On the first day of our excursion into Chennai, we visited a wide variety of religious spaces. First, and personally most impressive, was the Kapaleeswarar Temple. This temple, dedicated to Shiva, one of the main Hindu gods, can be seen from far away because of the gigantic tower, gopuram, in the middle of the temple. This tower marks the most sacred space in the entire temple complex, into which only Hindus are allowed to go. Around the main tower are different, smaller shrines dedicated to different gods and goddesses. As we entered the temple, we passed through a truly gigantic set of carved wooden doors and proceed to the first of the many smaller shrines. Like the Hindus visiting the temple, we walked around the entire temple complex in a clockwise direction, stopping at each shrine to see each god or goddess. Right outside the temple complex, there is a massive temple tank that many Hindus use for life-cycle rituals. Additionally, this tank is shared with the Muslim community for certain Muslim holidays and religious observations. One of the most interesting spaces within the temple is a tree partially hidden away behind a shrine. This tree, which has grown to be quite large, is covered in different powders and salt. On the branches of the tree are cradles with representations of Krishna, one of the Hindu gods, as a baby. Women who hang these cradles onto these branches are usually wishing for fertility, especially women who have had a difficult time conceiving.

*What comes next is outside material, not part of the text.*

r²SCAN+rVV10//rev-vdW-DF2 predicts that the reaction SiN(CH3)2* → N(CH3)2* + Si* on Si-terminated hexagonal MoSi2(10-11) (remark: not checked against measurements) has a reaction energy with each species adsorbed separately of -0.04 eV. r2SCAN meta-GGA gives an In atom (bonded to 6 O; 3.54 Å from the defect) at an O vacancy holding one H (charge +1; as H on metal; the missing O was bonded to 3 In and 1 Ga; nearest metals Ga at 1.9 Å, In at 2.2 Å, In at 2.4 Å, In at 2.6 Å and Zn at 3.3 Å) in reduced-density amorphous InGaZnO$_4$ (ρ = 5.53 g cm⁻³) (remark: such values missed their lab check, which had only other elements; a learned potential made the glass; includes a lasting rearrangement of the glass; the sign means little, as η is near 1) a ¹¹⁵In nuclear quadrupole coupling constant (C_Q) of -200 MHz and an EFG asymmetry parameter η of 0.93. HISS gives the V$_{Si}$–V$_{Si}$ complex in 4H-silicon carbide (at two h-type Si lattice sites, spin moment 6 μB in the -2 charge state and 5 μB in the -3 charge state, the -2 state being metastable rather than the lowest-energy form) (remark: the same atoms are lower as another defect; the spin is unsure; the pair isn't bound at some charges; such barriers missed their lab check, and real ones can be far lower) a non-radiative electron-capture barrier by Marcus theory, starting from charge state -2 of 0.58 eV. HSE06 on r²SCAN geometries gives an O atom (bonded to 1 Ga and 2 Zn; 2.43 Å from the defect) at an O vacancy holding one H (charge -1; as H on metal; the missing O was bonded to 1 In, 2 Ga and 1 Zn; nearest metals Ga at 1.6 Å, In at 1.8 Å, Ga at 2.1 Å, Zn at 2.6 Å and Zn at 3.6 Å) in amorphous In-Ga-Zn oxide (In:Ga:Zn = 1:2:1) (remark: such values missed their lab check; a learned potential made the glass; metals trap two of the electrons, and in HSE06 such forms are almost never as stable as charge +1) a C_Q (e²qQ/h) of ¹⁷O of 4.47 MHz. r²SCAN+rVV10 predicts that SrZrO$_3$ perovskite ((110) thin film at a biaxial misfit strain of -2%, Pnma symmetry, a ≤ b in pseudocubic notation) (remark: not checked against measurements; from finite fields, so perhaps 2-3% low) has an electronic contribution to the permittivity along a of 4.27, a b-axis optical permittivity of 4.27 and a high-frequency dielectric constant along c of 4.23. r²SCAN on HSE06 geometries gives Cu on Hf's site in HfZrO4 (space group Pc) (polar orthorhombic phase, Hf and Zr in alternate (001) planes, charge +2, spin 3/2, about C1 symmetry, nucleus: Zr with 7 O at 2.02 to 2.27 Å, 4.8 Å from the atom with the most spin) (remark: a lower, rearranged state exists) a net spin within the atom's Voronoi cell of -0.016 electrons. r²SCAN+rVV10 predicts that MoO2Cl2 adsorbed on bare TiN(111), ending in Ti (coverage 1.08 per nm², intact) (remark: partly dissociated, with a bond stretched by over 18%; the slab's magnetism is unchecked; the slab's magnetism is probably much exaggerated; at best metastable, as a reacted form is lower in r2SCAN+rVV10) has a sum of the net atomic Bader charges over the adsorbate of -3.12 e, a ΔΦ$_{ads}$ of 0.23 eV and a modulus of the adsorbate's Hirshfeld-projected spin magnetic moment of 0.80 μB. r2SCAN meta-GGA gives P-for-Si substitution at the (114)[1-10] symmetric tilt grain boundary in WSi$_2$ with the C11b structure (X_Si substitutional at the GB, distance to GB plane 3.5 Å, one X atom per 0.82 nm²) (remark: not checked against measurements) a segregation energy relative to a substitutional site in bulk WSi$_2$ (negative = favorable segregation) of -0.30 eV. r2SCAN meta-GGA gives an O atom (bonded to 2 In and 2 Zn; 3.40 Å from the defect) at interstitial H (charge +1; as a hydroxyl; nearest metals Zn at 2.5 Å, In at 2.5 Å, Ga at 2.6 Å, Zn at 2.7 Å and Zn at 3.0 Å) in amorphous In-Ga-Zn oxide (In:Ga:Zn = 5:1:6) (remark: not checked against measurements; a learned potential made the glass; includes a lasting rearrangement of the glass; without the cell's charged background, about 0.2 eV higher per unit of positive charge; with the core hole its sign may differ) an O 1s binding energy shift in the initial-state approximation, relative to the O mean in the pristine film of 0.43 eV and an O 1s binding energy shift without final-state effects, relative to the same atom in the absence of the defect of 0.18 eV. LAK on r²SCAN geometries predicts that an O atom (bonded to 1 In, 1 Ga and 1 Zn; 2.90 Å from the defect) at interstitial H (charge -1; as H on metal; nearest metals Ga at 1.6 Å, Zn at 1.9 Å, Ga at 2.5 Å, Zn at 3.2 Å and Zn at 3.5 Å) in amorphous phase of In-Ga-Zn-O with 1:3:6 cation stoichiometry (remark: such values missed their lab check; a learned potential made the glass; usually not the lowest form at this charge) has a C_Q (e²qQ/h) of ¹⁷O of 4.06 MHz. ωB97X-D3(BJ) predicts that gaseous TeMe(vinyl) (name: methyl(vinyl)tellurium) has a shortest Te–C bond length (central atom to ligand) of 2.082 angstrom, a longest center-to-ligand Te–C distance of 2.120 angstrom and a C–Te–C angle of 96 deg. ωB97M-V without VV10//ωB97X-D3(BJ) gives gaseous Zn(SiH3) (name: (silyl)zinc) a dipole moment of 0.66 D. HSE06 hybrid DFT predicts that a regular As-As bond with added F near the interface of Al2O3 on As-terminated In0.5Ga0.5As(001) (at a depth of 1.2 Å in In$_{0.5}$Ga$_{0.5}$As, measured from interface 1 between its upper As-terminated (001) face and Al$_2$O$_3$) (remark: one site in one model; the passivant doesn't stay bonded at the defect) has a total spin moment in charge state 0 of 1 μB, a shortest bond length of the F atom, to Al, charge state 0 of 1.812 angstrom, an atomic charge of F in the intrinsic atomic orbital basis, charge state 0 of -0.51 e and a Hirshfeld spin population of the most spin-polarized atom, As, charge state 0 of 0.63 μB. B2GP-PLYP-D3(BJ)//ωB97X-D3(BJ) predicts that the gas-phase dissociation Hf(NEtMe)4 → Hf(NEtMe)3 + NEtMe (remark: not checked against measurements) has a BDE at 0 K of 4.21 eV. DLPNO-CCSD(T)/CBS//B3LYP-D4 plus ωB97M-V/SMD solvation gives the Si–Br bond-breaking reaction between the F⁻ anion and SiH$_3$-Br with water as solvent (associative attack at 1 molar etchant, with 3 more water molecules included explicitly) (remark: this method missed its lab check) a ΔG$_{RC}$ relative to isolated reactants (T = 25 °C) of 32.3 kJ/mol, a relative Gibbs energy of the intermediate adduct (25 °C, separated reactants taken as zero) of -36.0 kJ/mol and a Gibbs free energy change from the separated reactants to the product complex at 25 °C of -53.6 kJ/mol. ωB97M-V/SMD//B3LYP-D4 predicts that the first transition state in the aqueous cleavage of the Si-H bond of Si(GeH3)2(SiH3)-H (a cluster model of SiGe) by F⁻ (3 further explicit waters, etchant at 1 mol/L, associative path; at this point: Si-F forms) has a Si-H Wiberg bond order (bond to the leaving group) of 0.92, an IAO net charge q(Si) of the central atom of 0.34 e, a leaving-hydrogen IAO charge of -0.13 e and a WBI(Si–F, forming) of 0.20. transition-state theory on optB88-vdW//r²SCAN+rVV10 (no better than guessing on published processes) gives the initial uptake of tricarbonyl(trimethylenemethane)ruthenium after the inhibitor butanal (100 Pa; a layer with a one-molecule gap in each cell wherever it stays) on clean C54-TiSi$_2$(001) relative to a-SiO$_2$ with a surface coverage of 4.1 OH nm⁻² (partial pressure of the precursor: 10 Pa) (remark: r2SCAN+rVV10 missed its lab check on sticking probabilities; first steps on ideal surfaces, not a film's selectivity; one patch of a glass that a learned potential made; the limits are for a further step that takes 1 s or no time; the reference surface relaxed to a lower form; the slab has a lower form; this approach missed its lab check on selectivity; uptake on TiSi2(001) may be too low) a lower limit of log10 of the uptake rate on TiSi$_2$(001) over that on SiO$_2$ at 250 °C of -10.1 and an upper bound of the log10 uptake-rate ratio of TiSi$_2$(001) to SiO$_2$ at 250 °C of -7.8. a collision-limit estimate on CCSD(T)//PBE0-D3(BJ) gives the gas-phase reaction [InF3]2 → 2 InF3 (remark: not checked against measurements) a log₁₀ of the upper-bound high-pressure-limit rate coefficient in s⁻¹ at 200 °C of -4.2, a log₁₀ of the upper-bound high-pressure-limit rate coefficient in s⁻¹ at 300 °C of -0.3 and a log₁₀ of the upper-bound high-pressure-limit rate coefficient in s⁻¹ at 400 °C of 2.5. r²SCAN+rVV10 gives tetragonal (P42/nmc) ZrO$_2$ doped with 6.25 at.% Si (cation basis) (epitaxially strained to the (001) plane of the polar phase at 0% biaxial strain, in its own lowest-energy orientation, single Zr$_{30}$Si$_2$O$_{64}$ SQS) (remark: the tetragonal cell is distorted, and is tetragonal only on average) a mean Z* of Si of 3.93 e, a mean Z* of Zr of 5.35 e and a mean Z* of O of -2.63 e. r2SCAN meta-GGA gives an O atom (neighbours Ga at 1.84 Å (which has 4 O), In at 2.09 Å (6 O), In at 2.13 Å (5 O); 2.52 Å from the defect) at an O vacancy holding one H (charge +1; as H on metal; the missing O was bonded to 1 In and 2 Ga; nearest metals Ga at 1.7 Å, In at 2.2 Å, Ga at 2.4 Å, Ga at 2.7 Å and Ga at 3.5 Å) in amorphous InGaO_x (In/Ga = 3/1) (remark: not checked against measurements; a learned potential made the glass; without the cell's charged background, about 0.2 eV higher per unit of positive charge; with the core hole its sign may differ) an O 1s binding energy shift in the initial-state approximation, relative to the O mean in the pristine film of -0.64 eV and an O 1s binding energy shift without final-state effects, relative to the same atom in the absence of the defect of 0.36 eV. harmonic transition-state theory on RPBE//rev-vdW-DF2 gives conversion of surface-bound cyclo[C(CC)CHCHCHCHCH] to cyclo[C(CC)CCHCHCHCH] by O adatoms, with OH* as co-product, on Mo(111) a log10(k$_f$/s⁻¹) at 200 °C, per site at unit coverages of 4.0, a log10(k$_f$/s⁻¹) at 300 °C, per site at unit coverages of 5.6, a log10(k$_f$/s⁻¹) at 400 °C, per site at unit coverages of 6.7 and a log10(k$_{rev}$/s⁻¹) at 300 °C, per site at unit coverages of 5.7. PBEsol ΔSCF on r²SCAN+rVV10 geometries predicts that a Zr atom (bonded to 3 N and 5 C, and to O of the surface) of intact adsorbed ZrCp(NMe2)3 on Ru(0001), with a quarter layer of O in hcp hollows (2×2) (coverage 0.99 per nm²) (remark: its lab check passed, but had no case like this; its calibration, in a metal, may not carry over; less sure for a transition metal in a compound) has an E$_B$(Zr 3d5/2) (E$_F$ = 0, calibrated to one experimental line) of 180.33 eV. optB88-vdW//r²SCAN+rVV10 gives the reaction MoO2Cl* + H2 → MoHO2* + HCl on hydroxylated monoclinic ZrO2(-111), with 4.5 bridging OH per nm², carrying the product of O-H* + MoO2Cl2 → O-MoO2Cl* + HCl (1.33 nm² cell) (remark: not checked against measurements; the precursor's own reaction is doubtful) an activation barrier relative to the adsorbed state of 1.80 eV, a saddle-point energy relative to the isolated reactants of 1.62 eV, a reaction energy to the adsorbed products, relative to the separated reactants of 1.42 eV, a ΔE, separated reactants → separated products of 1.64 eV and a ΔE$_{des}$ (gaseous product) of 0.21 eV. PBEsol ΔSCF on r²SCAN+rVV10 geometries gives a C atom (in C6H17HfN2O; bonded to 2 H, N and C; one of 2 alike) of the adsorbed product of the step O-Hf(NEtMe)3* + H2O → O-Hf(NEtMe)2(OH)* + HNEtMe (earlier: Hf(NEtMe)4 binds at O-H and loses NEtMe as HNEtMe) on hydroxylated α-Al2O3(0001), with 15.3 bridging OH per nm² (coverage 0.73 per nm²) (remark: not checked against measurements; the product may have lower forms) an E$_B$(C 1s) − E$_B$(C 1s of C bonded to 2 H, N and C in gas-phase Hf(NEtMe)4) of -1.32 eV.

After we exited the Kapaleeswarar Temple, we walked a short distance down the road and entered a Jain temple. This temple, while not as large as the Kapaleeswarar Temple, was just as ornate and beautiful. Before we entered, we were required to remove anything made of leather, since one of Jainism’s main tenets is ahimsa, or non-violence, towards all life. When we entered the Jain temple, there were many practicing Jains already there going about their daily activities. One of these activities was making different shapes out of piles of rice. These piles of rice serve as sacrificial offerings that are also non-violent, since neither animals nor the soil was unduly harmed in harvesting the rice. Unlike the Kapaleeswarar Temple, which has bustling and noisy, the Jain temple was very quiet and peaceful. Many Jains at the temple also wore bandanas over their mouths in order to avoid inhaling and thus unduly harming any insects.
Finally, after exiting the Jain temple, we walked a little farther and came upon San Thome Cathedral. This church is built upon the tomb of Saint Thomas, one of the apostles of Jesus Christ. Much like the Kapaleeswarar Temple, it can be seen from a long distance away due to the tall church steeple. When we first entered the church compound, we visited the tomb of Saint Thomas. Inside the building where the tomb is kept, there is also a museum detailing the history of the cathedral. In the museum, there were things like pieces of bone from an old graveyard nearby, Bibles and other texts from the 1800s used in the cathedral, along with religious artifacts. In the actual tomb of Saint Thomas, there was a bone fragment, supposedly belonging to Saint Thomas, in a glass case. The tomb was a very solemn and quiet space where many people were sitting in pews to pray. Outside of the tomb was a nativity scene depicting the birth of Jesus Christ and the visitation of the Three Magi. Finally, we got to go inside part of the church. There was a Sunday Mass taking place while we were visiting the cathedral, but we were still able to stand in the back and see part the interior. In the front, there was a depiction of Jesus, which was very Indian. Jesus was standing on a lotus flower, which is very common in Indian depictions of gods and goddesses, with two sets of prayer beads. The melding of Indian influence and Christianity gave us all insight into the range of religion in South India.
Today, on our second day of exploring Chennai, we visited Saint Mary’s Church. This church is in the Fort St. George complex and was built by the British during their occupation of the area. This church was very different from San Thome Cathedral, especially since in the fact that it was much smaller. Like San Thome, Saint Mary’s still has an active congregation and is still an active church. The church, while still being active, is also a monument to many British people who died in the area, including leaders of Madras. There were also graves of many British people in the courtyard, many dating back to the late 1600s.
Over the past two days, we have visited a very famous Hindu temple, a Jain temple, a cathedral, and a church. Despite being from different religious traditions, there were similarities between the spaces. Religion, a key component of our course, is coming alive in a variety of spaces even just in these nascent moments.